2. Whether it should be released under Rule 27 of the : No CESTAT (Procedure) Rules, 1982 for publication in any authoritative report or not?

3. Whether Their Lordships wish to see the fair copy : Seen of the Order?

4. Whether Order is to be circulated to the Departmental : Yes authorities?

Elora Tobacco Co. Ltd.

Appellant Vs. Commissioner of Central Excise Indore Respondent Appearance:

Shri S. Sunil, Advocate for appellant Shri M.R. Sharma (AR) for respondent CORAM:
Honble Mr. M.V. Ravindran, Member (Judicial) Date of Hearing: 23.06.2016 Date of Decision: 23.06.2016 ORDER NO.52550/2016 Per: M.V. Ravindran The appellant, in the present appeal has challenged the decision taken by the Principal Commissioner rejecting the request for cross-examination of Shri J.C. Solanki (Noticee No.4) and panchas which has been communicated by the impugned letter dated 18.03.2016. The issue in controversy in the present appeals being extremely limited in nature, it is not necessary to dwell deep into the appreciation of facts and evidence of the case.
2. Elora Tobacco Company Ltd, 14-B, Sector-F, Industrial Area, Indore (Appellant) is registered with the Central Excise Authorities for manufacture of Forever, Harbour, Impact, Opera House, K-10, Globus, Budget, Red Rose-10 and Red Rose-20 etc brands of Cigarattes. Show Cause Notice, dated 11.05.2011, was issued to the appellant and other noticees, proposing differential duty demand along with interest and penalty, and calling upon the appellant to show cause thereagainst.
3. On receipt of the abovementioned Show Cause Notice, the appellant filed its reply, thereto, vide letter dated 18.02.2016. The attention of the Commissioner was invited, in the said letter, to the provisions of Section 9D of the Act, with the specific averment that any statement, recorded before a gazetted Central Excise officer, under the Act, would be relevant in adjudication proceedings only if the maker of the said statement was examined in chief and his cross examination is allowed. As such, it was requested, vide the said communication, that the records of examination in chief of the persons whose statements were relied upon in the Show Cause Notice dated 11.05.2011 (supra), be provided to the appellants, so that they could request for cross examination of the said persons if need be.
4. The impugned communication dated 18.03.2016 purports to be a response to the said letter dated 18.02.2016. The request for cross-examination stands rejected by the said letter. The said letter merits reproduction, in extenso, as under:
Please refer to your submission dated 18.02.2016, wherein you requested to allow cross examination of Shri J.C. Solanki (Noticee No. 4). On the captioned subject, the appropriate authority has observed that Shri J.C. Solanki is also a co-noticee and hence this authority cannot direct him to be present for cross examination which may cause him to incriminate himself and therefore, the request for their cross-examination is not granted. In this regard, reliance is placed on the following case law:
(i) In the case of A K Jayasankaran Nambiar, J N S Mahesh Versus Commissioner of Customs, Cochin [2016 (331) ELT 402 (Ker.)] where the Tribunal observed further as Shri Reji Cherian is a co-noticee, this authority cannot direct him to be present for proceedings that may cause him to incriminate himself and therefore the request for cross-examination of Sri Reji Cherian cannot be acceded to The aforesaid request of cross examination is hereby disposed off. This issues with the approval of the appropriate authority.

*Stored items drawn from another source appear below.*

According to vdW-DF-C09, Al4CaBaSe4Te4 (space group C222) has a calculated smallest direct gap of 2.516 eV.
According to PET-OMat-S (machine-learned potential), NaIn2TiCl6 (space group R-3) has a lowest optical phonon at the zone centre (negative if imaginary) of 29.22 cm⁻¹.
According to DFT (PBEsol), Nb4AgCu3O12 (space group P1) has a calculated band gap of 0.72 eV.
At the PET-OMat-S (machine-learned potential) level, Pt9RuW2 (space group P4/mmm) shows an elastic constant C44 of 105.0 GPa, a Poisson's ratio (Hill average) of 0.355, a longitudinal speed of sound in a polycrystal of 4.243 km/s, a transverse speed of sound in a polycrystal of 2.009 km/s and an elastic Debye temperature of 269.8 K.
According to DFT (PBEsol), Fe2TeS6 (space group P42/mnm) has a volume of 17.8 Å³ per atom.
According to DFT (PBEsol), TiNbNiAl5 (space group P2) has a volume of 15.0 Å³ per atom.
According to WC, MnCu2SiS3Se (space group Cm) has a net moment of 0.62 μB per atom.
According to HSE06 hybrid DFT, HgGeO3 (space group R-3c) has a calculated smallest direct gap of 1.617 eV.
According to rVV10, Al4CuCo3 (space group P3m1) has an elastic constant C13 of 84.58 GPa, an elastic constant C33 of 188.2 GPa, an elastic constant C44 of 36.74 GPa, a largest spin moment on one atom of 1.386 μB, a Poisson's ratio (Hill average) of 0.351 and a longitudinal speed of sound in a polycrystal of 5.626 km/s.
According to r2SCAN meta-GGA, NbW7 (space group P4/mmm) has a density of states within about 0.2 eV of the Fermi level of 0.341 states/eV per atom.
According to SCC-DFTB+LJ (tight binding), C34H22S4 (space group C2/m) (at 1 GPa) (remark: doubtful) has a mean electron mass of 5.32 electron masses.
At the r²SCAN+D3(BJ) level, face-centered cubic argon shows a shear modulus (Hill average) of 1.90 GPa, a Young's modulus (Hill average) of 4.74 GPa, an elastic constant C11 of 4.65 GPa, an elastic constant C12 of 2.41 GPa and an elastic constant C44 of 2.69 GPa. As measured, it has a shear modulus of 1 GPa (solid, 76.8 K, Hill average of single-crystal elastic constants), a Young's modulus of 2.6 GPa (solid, 76.8 K, Hill average of single-crystal elastic constants), a C11 of 2.38 GPa (solid, single crystal, 82.3 K, Brillouin scattering), a C12 of 1.56 GPa (solid, single crystal, 82.3 K, Brillouin scattering) and a C44 of 1.17 GPa (single crystal, 82 K, Brillouin scattering).
At the DFT-LDA level, titanium digermanide (space group I4/mmm) shows an energy of formation of -0.30 eV per atom.
At the DFT (PBEsol) level, UNa4O5 (space group I4/m) shows a lowest optical phonon at the zone centre (negative if imaginary) of 107.5 cm⁻¹, a mean electronic relative permittivity of 3.524, a long-wavelength refractive index (mean over directions) of 1.877 and a birefringence (extraordinary less ordinary index) of 0.107.
At the SOGGA level, Nb2Se (space group P4/nmm) (+1% biaxial strain in the (001) plane) shows a density of states within about 0.2 eV of the Fermi level of 0.630 states/eV per atom.
At the r²SCAN+D3(BJ) level, PtCuF4 (space group Immm) shows a density of states within about 0.2 eV of the Fermi level of 0.257 states/eV per atom, a spin polarisation near the Fermi level of -81.70 % and a largest spin moment on one atom of 0.571 μB.
At the HSE06 hybrid DFT level, PdNiK4S4 (space group C2/m) (-2.4% biaxial strain in the (001) plane) shows a volume of 22.9 Å³ per atom.
At the DFT (PBEsol) level, Sc3TiN2 (space group P63/mmc) (at 6 GPa) shows a density of states within about 0.4 eV of the Fermi level of 0.705 states/eV per atom.
At the r2SCAN meta-GGA level, PtCo3N (space group P-4m2) (remark: not the ground state) shows a volume of 11.0 Å³ per atom.
According to MACE-MPA-0 (machine-learned potential), RuPd8Fe2 (space group C2/m) has a bulk modulus of 172 GPa.
According to MS-B86bl, NbV2TiO8 (space group P2/m) (at 2.5 GPa) has a density of states within about 0.4 eV of the Fermi level of 0.304 states/eV per atom, a spin polarisation near the Fermi level of 96.24 % and a largest spin moment on one atom of 1.433 μB.
According to r²SCAN+rVV10, Pb2SeBr2 (space group R-3m) has a lattice constant a of 4.368 Å, a lattice constant c of 29.65 Å, a density of 6.643 g/cm³, a mean distance to the nearest neighbour of 3.048 Å, a shortest distance from Se to its first shell of neighbours of 3.087 Å and a longest distance from Se to its first shell of neighbours of 3.087 Å.
According to PET-OMat-S (machine-learned potential), perovskite lutetium nickelate (space group Pnma) (+6.75% shear strain between [010] and [100]) has an energy relative to the unstrained cell of 14.33 meV/atom and a shear stress of 6.403 GPa.
At the HISS level, Sn6Ru5Mn (space group C2/m) shows a density of states within about 0.4 eV of the Fermi level of 0.252 states/eV per atom, a spin polarisation near the Fermi level of -20.62 % and a largest spin moment on one atom of 4.243 μB.
At the BLYP level, HfCuIn (space group P-62m) shows a density of states within about 0.2 eV of the Fermi level of 0.415 states/eV per atom.
At the MS1 level, SnAu2Sb2 (space group R-3m) shows a density of states within about 0.2 eV of the Fermi level of 0.470 states/eV per atom.
At the DFT (PBEsol) level, Pt6MnIn5 (space group Immm) shows a calculated band gap of 0.00 eV.
According to DD-RSH-CAM, SrCs2Te2O8 (space group R-3m) has a calculated smallest direct gap of 7.132 eV.
At the DFT (PBEsol) level, TlMgO6Br (space group P-31c) shows a volume of 11.6 Å³ per atom.
At the DFT (PBEsol) level, In2Cu2Mg3 (space group R-3m) shows a volume of 18.7 Å³ per atom.
According to DFT (PBEsol), Al2PAs (space group Pmn21) (-1.2% uniaxial strain along [010]) has a hole mass (harmonic mean over directions) of 0.375 m_e, an energy relative to the unstrained cell of 1.131 meV/atom and a uniaxial stress, positive in tension of -1.356 GPa.
At the HSE06 hybrid DFT level, α-ditantalum carbide (space group P-3m1) (+3.38% shear strain between [1-100] and [0001]) shows a calculated band gap of 0.00 eV. In experiments on unstrained Ta2C (P-3m1), the band gap is 0 eV (a metal, no gap).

5. The present appeal is directed against the said letter 18.03.2016, issued to the appellant by the Superintendent (Adjudication) purporting to communicate, to the appellant, the decision of the Commissioner, rejecting the request contained in the appellants earlier letter dated 18.02.2016 (supra). As the adjudicating authority was proceeding with the adjudication proceeding, the appellant made a request for immediate hearing of the appeal. The request of the appellant was allowed and with the consent of both the parties the appeal was taken up for hearing on 23.06.16.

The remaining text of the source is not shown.